The source code is as follows: The source of the code here

https://blog.csdn.net/didiaopao/article/details/120022845?spm=1001.2014.3001.5501

import xml.etree.ElementTree as ET
import os
import random
from shutil import copyfile

classes = ["hat", "person"]
TRAIN_RATIO = 80


def clear_hidden_files(path):
    dir_list = os.listdir(path)
    for i in dir_list:
        abspath = os.path.join(os.path.abspath(path), i)
        if os.path.isfile(abspath):
            if i.startswith("._"):
                os.remove(abspath)
        else:
            clear_hidden_files(abspath)


def convert(size, box):
    dw = 1. / size[0]
    dh = 1. / size[1]
    x = (box[0] + box[1]) / 2.0
    y = (box[2] + box[3]) / 2.0
    w = box[1] - box[0]
    h = box[3] - box[2]
    x = x * dw
    w = w * dw
    y = y * dh
    h = h * dh
    return (x, y, w, h)

--*--

[Complete the following]:
#1 For each statement, say whether it agrees with the source code, answering yes or no and quoting the deciding words: (a) TRAIN_RATIO is set to 75. (b) The function convert returns four values. (c) In clear_hidden_files, the name i is checked for starting with "._".
#2 Please list every import statement in the source code, in order.
#3 Which two strings does the list named classes contain in the source code?

[Data excerpt]:
--*--

Within r2SCAN, the Fe-Ga-Al compound Fe7GaAl4 (P4/mmm) is found to have a maximum local magnetic moment of 2.80 μB, a net magnetization of 0.56 T, a magnitude of the spin polarisation P at the Fermi energy of 19 % and an energy gain of the FM state over the most stable alternative spin configuration of -12 meV per magnetic atom. Within r2SCAN, MnZn15Ge16P32 (I-4) (remark: the magnetic order is undecided) is found to have a maximum local magnetic moment of 3.98 μB and a net magnetization of 0.05 T. Laves phase U2Fe3Ge was studied in r2SCAN, where its maximum local magnetic moment equals 2.33 μB, its net magnetization equals 0.25 T and its magnitude of the spin polarisation P at the Fermi energy equals 44 %. When it is measured, the saturation moment per atom is 0.1667 μB (2 K, magnetisation). Within r2SCAN, A15 Nb3Sn (remark: the magnetic order is undecided) is found to have a maximum local magnetic moment of 0.10 μB, a net magnetization of 0.08 T, a magnitude of the spin polarisation P at the Fermi energy of 19 % and an energy gain of the FM state over the most stable alternative spin configuration of 1.9 meV per magnetic atom. Within r2SCAN, the Hf-Nb-Fe compound Hf3NbFe8 (P3m1) is found to have a maximum local magnetic moment of 2.60 μB, a net magnetization of 1.03 T, a magnitude of the spin polarisation P at the Fermi energy of 18 % and an energy gain of the FM state over the most stable alternative spin configuration of 37 meV per magnetic atom. Within r2SCANh, FeGa7Al24N32 (Cm) (remark: the magnetic order is undecided) is found to have a maximum local magnetic moment of 3.70 μB and a net magnetization of 0.09 T. Within r2SCAN, the Nb-Ni compound NbNi2 (Fd-3m) is found to have a maximum local magnetic moment of 0.55 μB, a net magnetization of 0.43 T, a magnitude of the spin polarisation P at the Fermi energy of 11 % and an energy gain of the FM state over the most stable alternative spin configuration of 26.9 meV per magnetic atom. LaPdO3 (lanthanum palladium oxide) (Pnma) was studied in r2SCANh, where its maximum local magnetic moment equals 0.51 μB and its net magnetization equals 0.14 T. TiMn2Al5 (P4/mmm) was studied in r2SCAN, where its maximum local magnetic moment equals 3.17 μB, its net magnetization equals 0.60 T, its magnitude of the spin polarisation P at the Fermi energy equals 31 % and its energy gain of the FM state over the most stable alternative spin configuration equals 6 meV per magnetic atom. the Fe-Pd compound Fe4Pd5 (I4/mmm) was studied in r2SCAN, where its maximum local magnetic moment equals 3.29 μB, its net magnetization equals 1.34 T, its magnitude of the spin polarisation P at the Fermi energy equals 72 % and its energy gain of the FM state over the most stable alternative spin configuration equals 32 meV per magnetic atom. Within r2SCAN, Mn5FeCo6 (Cmmm) is found to have a maximum local magnetic moment of 3.07 μB, a net magnetization of 2.14 T, a magnitude of the spin polarisation P at the Fermi energy of 83 % and an energy gain of the FM state over the most stable alternative spin configuration of 26 meV per magnetic atom. EuMoO4 (europium molybdenum oxide) (I41/a) was studied in r2SCANh, where its maximum local magnetic moment equals 6.71 μB, its net magnetization equals 0.96 T and its energy gain of the FM state over the most stable alternative spin configuration equals 4 meV per magnetic atom. Within r2SCAN, CsCaCo4P4 (cesium calcium cobalt phosphide) (P4/mmm) (remark: the magnetic order is undecided) is found to have a maximum local magnetic moment of 0.44 μB, a net magnetization of 0.11 T, a magnitude of the spin polarisation P at the Fermi energy of 25 % and an energy gain of the FM state over the most stable alternative spin configuration of 0.0 meV per magnetic atom. La6HfO12 (lanthanum hafnium oxide) (R-3) was studied in r2SCAN, where its maximum local magnetic moment equals 0.29 μB, its net magnetization equals 0.08 T, its magnitude of the spin polarisation P at the Fermi energy equals 99 % and its energy gain of the FM state over the most stable alternative spin configuration equals 13 meV per magnetic atom. Within r2SCAN, LaCo2GeN (Cmcm) is found to have a maximum local magnetic moment of 1.32 μB, a net magnetization of 0.00 T, a magnitude of the spin polarisation P at the Fermi energy of 0.00 % and an energy gain of the FM state over the most stable alternative spin configuration of -21 meV per magnetic atom. Within r2SCAN, TbMn2Si2 (terbium manganese silicide) (I4/mmm) (remark: 4f moments left out) is found to have a maximum local magnetic moment of 3.18 μB, a net magnetization of 0.00 T, a magnitude of the spin polarisation P at the Fermi energy of 0.00 % and an energy gain of the FM state over the most stable alternative spin configuration of -36 meV per magnetic atom. As measured, TbMn2Si2 (I4/mmm) has an ordered moment of 8.9 μB (for Tb, 4.2 K, neutron powder diffraction) and a saturation moment per atom of 1.12 μB (ThCr2Si2 type, powder, 4.2 K, at 20 kOe, Faraday method).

--*--

[Results by task]:
#1
(a) No: "TRAIN_RATIO = 80"
(b) Yes: "return (x, y, w, h)"
(c) Yes: "if i.startswith("._"):"

#2
import xml.etree.ElementTree as ET
import os
import random
from shutil import copyfile

#3 "hat" and "person"